Juvenile lifer gets reduced prison term in ’93 slaying
During an emotional hearing Thursday, a Detroit man sentenced to life without parole for a robbery and murder committed when he was 16 learned he will have to spend two more years in prison.
Cortez Roland Davis, 40, who has served 23 years in prison, was resentenced to 25-60 years by Judge Shannon Walker of Wayne County Circuit Court in the 1993 slaying of Raymond Derrick Davis Jr. on Detroit’s west side.
Raymond Davis was shot to death as Cortez Davis and two others robbed him of his coat Dec. 14, 1993, on Fenkell near Lesure. Cortez Davis has contended that another of the defendants shot the victim.
Cortez Davis’ lawyer, Clinton Hubbell, had sought a lighter sentence under a U.S. Supreme Court ruling overturning life-without-parole sentences for offenders who were sentenced as juveniles.
Davis was 17 when he was sentenced to 10-40 years for first degree-murder by Judge Vera Massey Jones of Wayne County Circuit Court in September 1994, then resentenced to life without parole in December 1994.
“There’s positively no basis for additional years (behind) bars,” said Hubbell, who added that the defendant’s risk as a repeat offender is “very low.”
“We request Cortez be immediately parolable,” the defense attorney said in court.
Assistant Wayne County Prosecutor Tom Dawson had asked the judge to resentence Davis to a minimum of 28 years.
“He may not have put the bullet in (the victim),” Dawson said during the hearing. “But his actions caused the death of Raymond Davis as much as the co-defendant.”
Hubbell called Dawson’s request “punitive.”
Cortez Davis, who did not noticeably react to the new sentence, apologized earlier for his role in Raymond Davis’ death.
“I am truly sorry for the pain I have caused and the rift (created) in their family,” he said. “For the last 23 years, I thought about my actions every day. I understand that I participated in something that took his life without knowing who he was.”

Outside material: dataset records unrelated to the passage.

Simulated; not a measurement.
{"formula": "Mo2C", "space_group": "P-31m", "property": "dilute substitutional solute", "of": {"solute": "Ni"}, "method": {"name": "r²SCAN supercell, relaxed in a fixed cell and corrected for its strain", "program": "dft", "known_error": "In pure non-magnetic metals, plain r²SCAN missed 22 measured heats of solution by 0.13 eV on average and up to 0.5, 32 changes of volume by 0.6 Å³ and up to 3.8, with transition metals' the worst, and 18 bindings with a vacancy by 0.07 eV and up to 0.2, and all three heats at saturation were 0.3 to 0.7 eV too high; no compound was checked."}, "notes": ["One atom of Ni took the place of one of Mo or C in a supercell of 72 atoms that repeats every 9.5 Å, and the atoms were relaxed in the fixed cell. Each of three unlike sites was calculated.", "An element's sites are numbered in the order in which the structure lists them."], "caution": "Some of these results are doubtful; see the notes after them.", "structure": {"cell": {"a": 5.214, "c": 4.756}, "sites": [["Mo", "6k", 0.3333, 0, 0.2485], ["C", "1a", 0, 0, 0], ["C", "2d", "1/3", "2/3", 0.5]], "relaxed_in": "r²SCAN", "starting_structure": "a calculated one from the Open Quantum Materials Database"}, "values": {"replaces": "Mo", "heat_of_solution_from_its_element_eV": 0.86, "chemical_potential_of_the_replaced_atom_for_that_heat_from_its_element_eV": -0.02, "heat_of_solution_at_saturation_eV": 1.0, "change_of_volume_Å3_per_solute_atom": -3.4}, "ground_state": {"method": "r²SCAN", "program": "dft", "energy_above_hull_meV_per_atom": 19, "magnetic_order": "none"}, "notes_on_the_results": {"notes": ["Its heat of solution on Mo is 0.86 eV, counted from ferromagnetic fcc Ni (space group Fm-3m). That is for the growth of the host that favours the solute most, with a chemical potential, counted from the element at 0 K, of −0.02 eV for Mo, in equilibrium with solid MoC from the Materials Project. The heat would be 2.89 eV on C1 and 3.17 eV on C2, in the growth that favours each. So those differences needn't be site preferences. The Ni prefers the site of Mo to that of C1 by 2.08 eV where the host is grown poorest in Mo, and the site of Mo to that of C1 by 2.01 eV where it is poorest in C. At saturation the heat on Mo is 1.00 eV, with chemical potentials, counted from the elements at 0 K, of −0.14 eV for Ni and −0.02 eV for Mo, in equilibrium with solid MoC from the Materials Project and solid Mo₄Ni₂C from the Materials Project. The higher the heat at saturation, the less dissolves.", "With the Ni on Mo, relaxing moves the nearest atoms: 3 C by 0.11 Å inwards on average. The Ni ends 0.08 Å off the site, and as nearest neighbours has 3 C at 1.97 to 2.02 Å. By the cell's stress and the host's bulk modulus, each atom of Ni would shrink the crystal by 3.4 Å³, or 27% of a mean atom's volume. The Ni has next to no moment.", "On C1 the Ni would change the volume by +8.5 Å³, ends 0.85 Å off the site, and has 6 Mo at 2.22 to 2.65 Å. On C2 it would change the volume by +9.5 Å³, and has 6 Mo at 2.30 Å.", "No site between the atoms was calculated. Each cell was relaxed again after the Ni had been pushed 0.3 Å off its place, so that no symmetry could hold it. That lowered the cell's energy by 0.44 eV for the lone Ni on C1, and the results above are for that form. A lower form may still have been missed. Zero-point motion and the entropy of vibrations are left out.", "The remaining notes are on the crystal's structure and ground state.", "The crystal lies 19 meV per atom above another structure of this formula, one from the Materials Project in space group Pbcn."]}, "run_times": {"this_property": ["Choice of a supercell: 2 s on 16 vCPUs (AMD EPYC).", "r²SCAN single point, 2 runs (9 atoms, 1,536 k-points): 3 s each on one H100 GPU.", "r²SCAN single point, 9 runs: from 9 s (9 atoms, 1,536 k-points) to 5.9 min (72 atoms, 192 k-points) on 16 vCPUs, summing to 24 min.", "r²SCAN relaxation in a fixed cell, 18 runs (72 atoms, 3×3×3 k-mesh): from 41 s (5 steps) to 9.7 min (spin-polarised, 9 steps) on 16 vCPUs (AMD EPYC), summing to 59 min.", "Together these used 22 vCPU-hours and 5 s of an H100.", "Its runs, timed or not, include those on the perfect crystal, but not any shared ones behind its elements' energies and its competing phases."]}}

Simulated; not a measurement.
{"formula": "Ba2LuTcO6", "space_group": "Fm-3m", "property": "relaxed structure and formation energy", "method": {"name": "r²SCAN", "program": "dft", "known_error": "On oxides and halides in our tests, it missed measured formation enthalpies by 0.07 eV per atom and volumes by 1% on average. Its competing phases and elements may have used any of our builds. Put on one zero, their energies agreed within 0.13 meV per atom in nine of ten, but about one magnetic run in fifty ended in another state."}, "notes": ["A learned potential took the relaxation's first steps, and DFT finished it. No distortion of lower symmetry was looked for, except any that an order of spins or orbitals brings, so the crystal may be unstable against one.", "The hull is built from a list of measured and predicted phases of these elements, in the same method. Most of those were relaxed by a learned potential and then loosely by DFT, which in a few left the potential's cell as it was.", "In our tests the cohesive energies of 22 transition metals missed by 0.4 eV per atom on average, and a compound carries its elements' errors in proportion.", "The density takes Tc's mass number as 98.", "The states at the Fermi level are averaged over about 0.1 eV.", "The formation energy is relative to bcc Ba, hcp Lu (ferromagnetic in r²SCAN, unlike the real metal; the moments lower that metal by about 25 meV per Lu atom), hcp Tc and O₂ molecules.", "Our list of phases has no other structure of this formula, so none was compared.", "Technetium has no stable isotope, so this crystal is radioactive.", "Without a U, r²SCAN can turn an insulating oxide or halide with moments into a metal.", "r²SCAN can give a metal moments that are too large, or that the real one lacks, and can choose the wrong order."], "caution": "Some of these results are doubtful; see the notes after them.", "values": {"formation_energy_eV_per_atom": -2.906, "energy_above_hull_meV_per_atom": 0, "cohesive_energy_eV_per_atom": 6.08, "band_gap_eV": 0.0, "states_at_fermi_level_per_eV_per_atom": 0.49, "unenhanced_sommerfeld_coefficient_mJ_per_K2_per_mol_of_atoms": 1.15, "density_g_per_cm3": 7.48, "volume_Å3_per_atom": 14.28, "magnetic_order": "ferromagnetic", "kind_of_order_is_decided_in_this_method": true, "net_moment_μB_per_formula_unit": 2.0, "dimensions_of_bonding": 3, "is_polar": false, "nearest_neighbours_Å": {"Tc–O": 1.97, "Lu–O": 2.18, "Ba–O": 2.94}, "neighbours": {"Ba": "12 O at 2.94 Å [BaO₁₂ cuboctahedron]", "Lu": "6 O at 2.18 Å [LuO₆ octahedron]", "Tc": "6 O at 1.97 Å [TcO₆ octahedron]", "O": "1 Tc at 1.97 Å, 1 Lu at 2.18 Å and 4 Ba at 2.94 Å"}, "shortest_distances_of_other_pairs_Å": {"Ba–Lu": 3.59, "Ba–Tc": 3.59}, "lowest_mixture_of_other_formulas": [{"formula": "Ba3Lu2TcO9", "space_group": "P-3m1", "share_of_atoms": 0.5, "formation_energy_eV_per_atom": -3.017, "structure_is_by_analogy": true}, {"formula": "Ba3LuTc2O9", "space_group": "P6_3/mmc", "share_of_atoms": 0.5, "formation_energy_eV_per_atom": -2.734, "structure_is_by_analogy": true}], "energy_above_that_mixture_meV_per_atom": -30}, "structure": {"cell": {"a": 8.297}, "sites": [["Ba", "8c", 0.25, 0.25, 0.25], ["Lu", "4a", 0, 0, 0], ["Tc", "4b", 0.5, 0.5, 0.5], ["O", "24e", 0.2632, 0, 0]], "relaxed_in": "r²SCAN", "before_relaxation": {"source": "a guess, made by putting other elements into another crystal's structure, and relaxing or resizing it with learned potentials", "space_group": "Fm-3m", "cell": {"a": 8.262}, "sites": [["Ba", "8c", 0.25, 0.25, 0.25], ["Lu", "4a", 0, 0, 0], ["Tc", "4b", 0.5, 0.5, 0.5], ["O", "24e", 0.2639, 0, 0]]}}, "notes_on_the_results": {"notes": ["Through its 12 O, Ba shares faces with 6 Ba, 4 Lu and 4 Tc, and corners with 12 Ba. Through its 6 O, Lu shares faces with 8 Ba, and corners with 6 Tc. Through its 6 O, Tc shares faces with 8 Ba, and corners with 6 Lu.", "The relaxed crystal is itself among the listed phases, one built by analogy with a form of Ba₂ErReO₆.", "The Tc ions lie on a symmetry axis and, by a rough count from the net moment, may have their d level partly filled. Uniform strains that split it led to no clearly lower state, but no run started from a Jahn–Teller distortion that alternates from ion to ion. So r²SCAN could have missed a gap that needs such a distortion, or an order of the orbitals or charges."]}, "run_times": {"relaxation_and_ground_state": ["The learned potential PET-MAD, first guess at the structure, which DFT may not use (10 atoms): 7 s on 4 vCPUs (AMD EPYC).", "r²SCAN single point, 12 runs: from 7 s (10 atoms, 5×5×5 k-mesh, light settings) to 30 s (10 atoms, 9×9×9 k-mesh, spin-polarised) on 4 vCPUs (Intel Xeon), summing to 3.1 min.", "r²SCAN single point, 2 runs (spin-polarised): 18 s (40 atoms, 64 k-points, light settings) and 26 s (20 atoms, 288 k-points) on 16 vCPUs (Intel Xeon).", "r²SCAN relaxation, 2 runs (spin-polarised): 13 s (10 atoms, 7×7×7 k-mesh, 5 steps) and 35 s (20 atoms, 150 k-points, 7 steps) on 16 vCPUs (Intel Xeon).", "r²SCAN single point with band energies (10 atoms, 9×9×9 k-mesh, bands at 68 k-points, spin-polarised): 16 s on 16 vCPUs (Intel Xeon).", "r²SCAN single point with band energies, 2 runs (10 atoms, 9×9×9 k-mesh, spin-polarised): 29 s (bands at 15 k-points) and 46 s (bands at 16 k-points) on 4 vCPUs (Intel Xeon).", "Together these used 47 vCPU-minutes."]}}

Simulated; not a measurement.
{"formula": "SrBeHf2N4", "space_group": "Cmcm", "property": "refractive index and optical absorption", "method": {"name": "r²SCAN by independent particles, moved to HSE06's gap, without excitons, local fields, phonons or spin–orbit coupling", "program": "dft", "known_error": "In our tests on 54 crystals with direct gaps over 1.2 eV, it missed the refractive index measured below the gap by 3% on average, while Abbe numbers were about a quarter too high, and absorption near the edge was often only half the measured."}, "notes": ["The onsets share the error of HSE06's gap. In our tests on 150 semiconductors to which it gave 1 to 4 eV, HSE06 missed the measured gap by 0.3 eV on average, and was up to about 1 eV too narrow in ionic ones.", "Coordinates of k are in the reciprocal axes of the conventional cell."], "caution": "Some of these results are doubtful; see the notes after them.", "structure": {"cell": {"a": 3.235, "b": 10.961, "c": 10.811}, "sites": [["Sr", "4c", 0, 0.0986, 0.25], ["Be", "4c", 0, 0.824, 0.25], ["Hf", "8f", 0, 0.3651, 0.0547], ["N", "4a", 0, 0, 0], ["N", "4c", 0, 0.4093, 0.25], ["N", "8f", 0, 0.2563, 0.6134]], "relaxed_in": "r²SCAN", "starting_structure": "a calculated one from the Alexandria database"}, "values": {"refractive_index_at_long_wavelengths": 2.63, "electronic_permittivity": 6.89, "refractive_index_at_589_nm": 2.84, "refractive_index_at_589_nm_by_polarisation": {"along a": 3.0, "along b": 2.77, "along c": 2.73}, "birefringence_at_long_wavelengths": 0.122, "birefringence_at_589_nm": 0.265, "abbe_number": null, "onset_of_direct_absorption_at_1_per_μm_eV": 2.4, "onset_above_band_gap_eV": 0.84, "onset_of_direct_absorption_at_10_per_μm_eV": 3.07, "direct_absorption_at_589_nm_per_μm": 0.033, "efficiency_of_an_ideal_solar_cell_0.5_μm_thick_by_direct_absorption_percent": 9.2}, "ground_state": {"method": "r²SCAN", "program": "dft", "energy_above_hull_meV_per_atom": 0, "magnetic_order": "none"}, "notes_on_the_results": {"notes": ["Every transition is moved up by 0.63 eV, which makes the least direct gap 1.87 eV, as in HSE06. The band gap in HSE06 is 1.56 eV, and without phonons nothing is absorbed between the two.", "The transition across r²SCAN's least direct gap, at a point near k = (0, 1, 0.17), is forbidden or nearly so: its Kane energy 2|p|²/m is under 0.01 eV. The first transition at that point whose mean Kane energy is 1 eV or more lies 0.63 eV higher.", "Direct absorption that is under 1 per μm, but can still matter in a thick piece, begins at the least direct gap of 1.87 eV.", "Some polarisation reaches 1 per μm at 2.38 eV, and at 2.60 eV all of them do, a spread of 0.22 eV. By axis, it is first reached at 2.39 eV along a, 2.60 eV along b and 2.49 eV along c.", "Up to 9 eV, the mean ε₂, smoothed by 0.1 eV, has a peak of 8.0 at 5.4 eV.", "Light of 589 nm lies above the direct gap, so the index there is the real part of a complex one, which we haven't tested and which can change fast with the wavelength. The mean index rises by 0.2253 from 656 to 486 nm, for an Abbe number of 8.2, which doesn't count, since the crystal absorbs at or near those wavelengths.", "Sunlight (AM1.5G) offers 26.9 mA/cm² above the band gap of 1.56 eV, of which a film 500 nm thick on a mirror, with no reflection at its front, absorbs 8.2 by direct transitions. With only the radiative loss of a perfect absorber with that gap, a film's efficiency would be 9.2%. With so indirect a gap a real film also absorbs with a phonon's help, as silicon does, and could be far more efficient.", "The remaining notes are on the crystal's structure and ground state.", "At its size, the gap in r²SCAN is typically 20 to 40% too narrow, by our tests, and can be under half the real one."]}, "run_times": {"this_property": ["HSE06 single point with band energies (16 atoms, 96 k-points, bands at 2 k-points): 67 s on 16 vCPUs (Intel Xeon).", "r²SCAN single point with independent-particle optics (16 atoms, 192 k-points, 158 bands, k·p interpolation between the k-points): 3.8 min on 4 vCPUs (Intel Xeon).", "r²SCAN single point with independent-particle optics (16 atoms, 192 k-points, 1 k-point for the optics, 51 empty bands): 66 s on 4 vCPUs (Intel Xeon).", "Together these used 37 vCPU-minutes."]}}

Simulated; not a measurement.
{"formula": "Ba2Te3O8", "space_group": "C2/c", "property": "orbital make-up of the electronic states", "method": {"name": "r²SCAN+rVV10, with Löwdin's projections of the states", "program": "our DFT code", "known_error": "In our tests on 61 crystals, our DFT code and VASP agreed within 0.05 eV on a centre and 1 point on a share nine times in ten, but another choice of orbitals often changes a share by 10 to 60% of itself, and typically moves a centre by 0.1 eV, or by 0.3 for an early metal's d and 0.7 for a metal's p."}, "notes": ["Our DFT code projects the states on free atoms' orbitals, made orthogonal by Löwdin's method, and our own script averages over energy, so counts and shares are approximate.", "A shell's centre is the mean energy of the middle 80% of its filled states, over all its element's atoms, and its marks are the means around their 10% and 90% points. Its count includes its share of the bonds, so a formally empty shell has one too.", "What a shell has below the lowest energy that is counted, as in the 2s bands of N, O and F, is left out, so its count can be short.", "Energies are from the valence-band top, and states are counted down to −12 eV, or −17 for Ba 5p and Te 5s. A shell may have gaps between its marks, so its centre is a mean and needn't be a level. Weight in a distant band can pull a mark far out, and the centre too.", "The shares of the highest filled and the lowest empty state are means over any states that are degenerate with them. Those within 0.3 eV can differ, since a flatter band nearby can outweigh that state.", "The rest of the states lies in shells that aren't named, such as most elements' outer s, or in no orbital, as between the atoms. Most metals' empty p shells aren't projected on, so their neighbours' counts and shares take in part of that weight.", "The empty d shell of Ba is projected on for the shares, and not for the counts.", "The d shell of Ba is wide enough to take in part of the neighbours' states, so its weight in the filled states can be too high.", "These states are calculated without spin–orbit coupling, which would split Ba 5p and Te 5p.", "The remaining notes are on the crystal's structure and ground state.", "The gap in r²SCAN+rVV10 is typically 20 to 30% too narrow, by our tests."], "values": {"filled_shells": {"Ba 5p": {"electrons_per_atom": 5.9, "centre_eV": -10.08, "lower_mark_eV": -10.4, "upper_mark_eV": -8.5}, "Te 5s": {"electrons_per_atom": 1.3, "centre_eV": -7.68, "lower_mark_eV": -10.1, "upper_mark_eV": -0.6}, "Te 5p": {"electrons_per_atom": 2.0, "centre_eV": -3.55, "lower_mark_eV": -5.7, "upper_mark_eV": -0.9}, "O 2p": {"electrons_per_atom": 5.1, "centre_eV": -1.87, "lower_mark_eV": -5.2, "upper_mark_eV": -0.4}}, "shares_within_0.3_eV_of_the_valence_band_top_percent": {"O 2p": 77, "Te 5p": 9, "Te 5s": 8, "Ba 5d": 2, "the rest": 4}, "shares_within_0.3_eV_of_the_conduction_band_bottom_percent": {"Te 5p": 44, "O 2p": 19, "Ba 5d": 10, "Te 5s": 2, "the rest": 26}, "shares_of_the_highest_filled_state_percent": {"O 2p": 74, "Te 5p": 11, "Te 5s": 10, "Ba 5d": 1, "the rest": 4}, "shares_of_the_lowest_empty_state_percent": {"Te 5p": 41, "O 2p": 19, "Ba 5d": 10, "Te 5s": 2, "the rest": 28}}, "structure": {"cell": {"a": 14.74, "b": 6.309, "c": 13.724, "beta": 98.93}, "sites": [["Ba", "8f", 0.2248, 0.1301, 0.3528], ["Te", "4e", 0, 0.8442, 0.25], ["Te", "8f", 0.1183, 0.0955, 0.084], ["O", "8f", 0.0522, 0.0245, 0.3496], ["O", "8f", 0.1219, 0.1225, 0.6843], ["O", "8f", 0.1738, 0.3016, 0.1693], ["O", "8f", 0.2202, 0.021, 0.5394]], "relaxed_in": "r²SCAN+rVV10", "starting_structure": "a guess, made by putting other elements into another crystal's structure, and relaxing or resizing it with learned potentials"}, "ground_state": {"method": "r²SCAN+rVV10", "program": "our DFT code", "energy_above_hull_meV_per_atom": 96, "magnetic_order": "none"}, "notes_on_the_results": {"notes": ["The highest energy at which Ba 5p holds most of the states is −9.88 eV, and the next band begins 0.20 eV above that."]}, "run_times": {"this_property": ["Our DFT code, r²SCAN+rVV10 single point with density of states, 2 runs (26 atoms, 75 k-points, 400-point k-mesh for the density of states): 1.7 to 1.9 min each on 16 vCPUs (AMD EPYC).", "Of these, the runs added for the analysis of the shells (methods run: r²SCAN+rVV10) used 28 vCPU-minutes.", "Of these, the runs added for the analysis of the band edges (methods run: r²SCAN+rVV10) used 30 vCPU-minutes.", "A calculation may also rest on runs that weren't added for it."]}}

Cortez Davis said he has worked to rehabilitate himself in prison, completing paralegal studies, learning American sign language and remaining violation-free for the past decade.
“His death was not in vain because I am who I am today because of him,” Cortez Davis said. “I want society to know I am no longer the broken boy I was.”
Dawson said while Davis has shown he can be rehabilitated, the defendant has not shown remorse for his role in the murder, only admitting “yes I did it BUT ...
“That’s what I have a problem with,” the prosecutor said.
Earlier in the hearing, a relative of the victim addressed the court and said the victim’s murder left his parents inconsolable.
“My aunt and uncle grieved themselves to death,” said Geraldine Wells. “If (Cortez Davis) hasn’t shown any remorse, I suggest he pays for what he’s done.”